Image classification and the data-driven approach, k-nearest neighbor

Introduction

Challenges for image recognition:

  • Viewpoint variation
  • Scale variation
  • Deformation
  • Occlusion
  • Illumination conditions
  • Background clutter
  • Intra-class variation

Data-driven approach means not build exact algorithm to separate a data, but provide a dataset with correct labels and learn and algorithm by example.

Nearest neighbor classifier

Images may be compared by L1 distance, where the sum is taken over all pixels.:

\begin{equation*} d_1(I_1, I_2) = \sum_p |I_1^p - I_2^p| \end{equation*}

or with L2 distance, for example:

\begin{equation*} d_1(I_1, I_2) = \sqrt{\sum_p (|I_1^p - I_2^p|)^2} \end{equation*}

In code simple classifier can be implemented as:

class NearestNeighbor:
    def train(self, data, labels):
        self.Xtr = data
        self.Ytr = labels

    def predict(self, X):
        """X array of images"""
        predictions = []
        for idx in range(X.shape[0]):
            # compute L1 distance
            distance = np.sum(np.abs(self.Xtr - X[idx, :]), axis=1)
            min_index = np.argmin(distances)
            prediction.append(self.Ytr[min_index])

        return np.array(predictions)

L1 vs L2. In particular, the L2 distance is much more unforgiving than the L1 distance when it comes to differences between two vectors. That is, the L2 distance prefers many medium disagreements to one big one.

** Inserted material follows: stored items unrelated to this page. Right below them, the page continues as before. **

Estimates, from a fitted model

For each compound: ML-estimated static relative permittivity; ML-estimated T_m [K]; ML-estimated room-temperature thermal conductivity [W/(cm K)]; ML-estimated average volume per atom [Å³]
Ba4TbFe3O10 (Cm, no. 8): 19 1860 0.0218 15.73
Sr3Y3NbO10: 22 2349 0.0181 14.54
Li2Pr3Al5Te13: 15 1188 0.0071 29.9
Rb3Tl2Br5: 11 720 0.00470 38.0
TiFeReO6: 38 1499 0.0416 10.84
TaTiBS6: 28 1260 0.0323 19.77
TlHO2: 16 977 0.0358 11.61
DyTiNbO6: 27 2009 0.0221 12.03
GaO5TbTi: 23 1833 0.0289 12.04
RbLaFe4Mo6O18: 17 1534 0.0360 11.64
Ba2ZrMnO6: 30 2385 0.0412 13.54
MoNiWO6: 17 1704 0.0438 10.74
PRuO4: 8 1279 0.092 11.18
Y0.9Lu0.1PO4: 8 1911 0.082 11.98
HIO4: 6.6 398 0.0275 12.80
TbFe5PbO10: 24 1577 0.0355 12.08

# A fitted model's guesses for possibly hypothetical materials (not simulated directly)

ML-r2SCAN run on Ra2CeCr7As14O46 (Fdd2) finished: estimated band gap = 0.58 eV
ML-HSE06+D3 run on YAgSnS3 (No. 62) finished: estimated band gap = 1.89 eV
ML-r²SCAN+rVV10 run on Bi (No. 166), dilute limit of Mn doping finished: solution enthalpy referenced to the pure solute element = 1.04 eV
ML-r2SCAN run on YbNi4In (P-6m2) finished: plasma energy = 2.98 eV
ML-r2SCAN run on CuGa3P2Se2 (No. 42) (remark: without LO-TO splitting) finished: maximum zone-center phonon frequency (no LO-TO splitting) = 369 cm^-1
ML-r2SCAN run on TaAl2Re2O12 (No. 135), at 300 K finished: monoisotopic lattice thermal conductivity = 6.4 W/m·K
ML-r²SCAN+U run on Ga2Ni13GeO18 (No. 160) finished: incompressibility = 203 GPa
ML-r2SCAN run on Y3Ag4In4 (No. 71), V_Y (q = 0) center, Y-rich finished: energy of formation = 2.71 eV
ML-r²SCAN+rVV10 run on Sc2InSe (No. 194) finished: ΔH_f = -1.17 eV/atom
ML-r²SCAN+D4 run on InGaAg2As4Se12 (C2/c) finished: rigidity modulus = 10.3 GPa
ML-r2SCAN run on NiF2 (No. 136), (100)-oriented surface finished: surface energy σ = 0.87 J m⁻²
ML-r2SCAN run on Ni2PdO4 (No. 12) finished: rigidity modulus = 65 GPa
ML-r2SCAN run on Li2YbGeOS3 (No. 8) finished: static ε_r = 11.9
ML-r2SCAN run on YMgCo10 (No. 47), (011)-oriented surface finished: surface energy σ = 2.00 J m⁻²
an ML model of the study of a defect (r²SCAN+rVV10, against HSE06's band edges) run on CaAg2SiSe4 (No. 23), H_i center (remark: further charges may be stable) finished: defect formation energy at mid-gap under the most favorable growth conditions = 0.74 eV
ML-r²SCAN+rVV10 run on Bi(0001)/Na2O(111) interface (remark: this method failed a lab check) finished: interfacial work of separation = 0.30 J m⁻²
ML-r2SCAN run on La3Gd3Ni2Cl4O11 (No. 25), at 300 K finished: monoisotopic lattice thermal conductivity = 2.45 W/m·K
ML-r²SCAN+rVV10 run on phosphorene monolayer supported on VTe2 finished: unrelaxed W_sep = 0.30 J m⁻²
ML-r²SCAN+rVV10 run on Cd5Si2N6 (C2/c), (11-2) surface finished: ionization potential = 4.72 eV
ML-DD-r²SCANH with spin-orbit coupling run on Tl3Mn2PaSe6 (No. 12) finished: estimated band gap = 1.60 eV
ML-r2SCAN run on crystalline Tc3Ta–a-ZrO2 interface, with 2 O/nm² at the interface (remark: a learned potential made the glass) finished: rigid work of separation = 3.03 J m⁻²
ML-r2SCAN run on Ra2BiAlTe5 (No. 62) finished: incompressibility = 21.9 GPa
ML-r²SCAN+rVV10 run on Ta2GaC(0001)/LiF(100) interface (remark: this method failed a lab check) finished: interfacial work of separation = 0.42 J m⁻²
ML-r²SCAN+rVV10 run on HfTe (No. 225), pair of Te_Hf and Hf_Te antisite defects, charge: 0 finished: formation energy of a close antisite pair = 3.09 eV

- GaS(0001)/AlAs(110) junction: ML-r²SCAN+rVV10 with HSE06 band edges valence offset (film less substrate) -0.45 eV
- a-ZrO$_{2}$/Pb$_{3}$Ta interface: ML-r2SCAN (remark: a learned potential made the glass; this method failed a lab check) effective work function 4.16 eV
- FeCo(110) grown on Si(100), coincidence cell 4: ML-r²SCAN+rVV10 (remark: this method failed a lab check) work of separation 3.30 J/m²
- melt-quenched amorphous La$_{29}$Ge$_{24}$S$_{47}$ (at.%): ML-r²SCAN with HSE06's shift (remark: a learned potential made the glass; this method failed a lab check) estimated Tauc gap 2.17 eV
- LiGeSeS (P21), Ge migration by the interstitial mechanism, charge: 1, path: the easiest: ML-HSE06 on a learned potential's paths migration barrier 0.44 eV
- AlGaCs$_{4}$Sb$_{2}$Se$_{2}$ (C2, #5), temperature: 300: ML-r2SCAN mean lattice thermal conductivity with one isotope of each element at 300 K by the Boltzmann equation in r2SCAN 0.51 W/(m K)
- GaBi$_{2}$K$_{3}$S$_{6}$ (C2/m, #12): ML-r2SCAN hole mass 1.11 m_e
- NaCd2Zn2P3 (R-3m), (0001) surface, from the bulk band edges: ML-HSE06 ionization energy 2.81 eV
- NiCo2S4 (P63/mmc), (10-11) surface: ML-r2SCAN surface energy 0.95 J/m2
- LaCaSbTe (R3m, #160): ML-r²SCAN and r²SCAN+rVV10 static dielectric constant 18.3
- film of a-Ca$_{2}$Ga$_{2}$O$_{5}$ on 1L-WS$_{2}$: ML-r²SCAN with hybrid band edges (remark: a learned potential made the glass; this method failed a lab check) electron barrier 1.93 eV
- 1L-MoS$_{2}$/TiS$_{2}$ interface: ML-r²SCAN+rVV10 with HSE06 band edges (remark: this method failed a lab check) electron barrier 1.61 eV
- P6/mmm ScB2(0001) on Cmc21 K2Se3(010): ML-r²SCAN+rVV10 with HSE06 band edges (remark: this method failed a lab check) electron barrier 0.28 eV
- melt-quenched amorphous Ge$_{12}$Sb$_{61}$Te$_{8}$S$_{19}$ (at.%): ML-r²SCAN+rVV10 (remark: a learned potential made the glass) formation energy 0.02 eV/atom
- CsHS$_{2}$O$_{6}$F$_{2}$(010) surface (C2/c, #15), from the bulk band edges: ML-r2SCAN ionization energy 8.17 eV
- BiAlB$_{2}$O$_{6}$ (R$\bar{3}$, #148): ML-r²SCAN+rVV10 mean lattice thermal conductivity with one isotope of each element at 300 K by the Boltzmann equation in r2SCAN 7.7 W/(m K)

Estimates, from a fitted model

# ML-estimated room-temperature thermal conductivity [W/mK]; ML-estimated bulk modulus K [GPa]; ML-estimated heat of formation [eV/atom]
SnMn2P12 (C2/c, No. 15) | 5.9, 88, -0.24
Hf0.2Ti0.8GeO4 | 3.59, 209, -2.65
OSr3Ti | 1.12, 37.6, -1.16
Tl18Sb4Te13Se2 | 0.338, 25.0, -0.27
Cu3NbS2.89Se1.11 | 2.94, 43.7, -0.68
Hf10P4SbSi4 | 9.4, 154, -1.09
FeMgO2 | 8.0, 153, -2.29
Ho6PbS11 | 1.06, 78, -2.04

k-Nearest Neighbor Classifier

The same as nearest neighbor classifier, but instead of finding the single closest image in the training set, we will find the top k closest images, and have them vote on the label of the test image.

Cross validation

Cross validation means not freeze train and validation datasets, but split them on k folds and perform k runs with validation set to various split each run.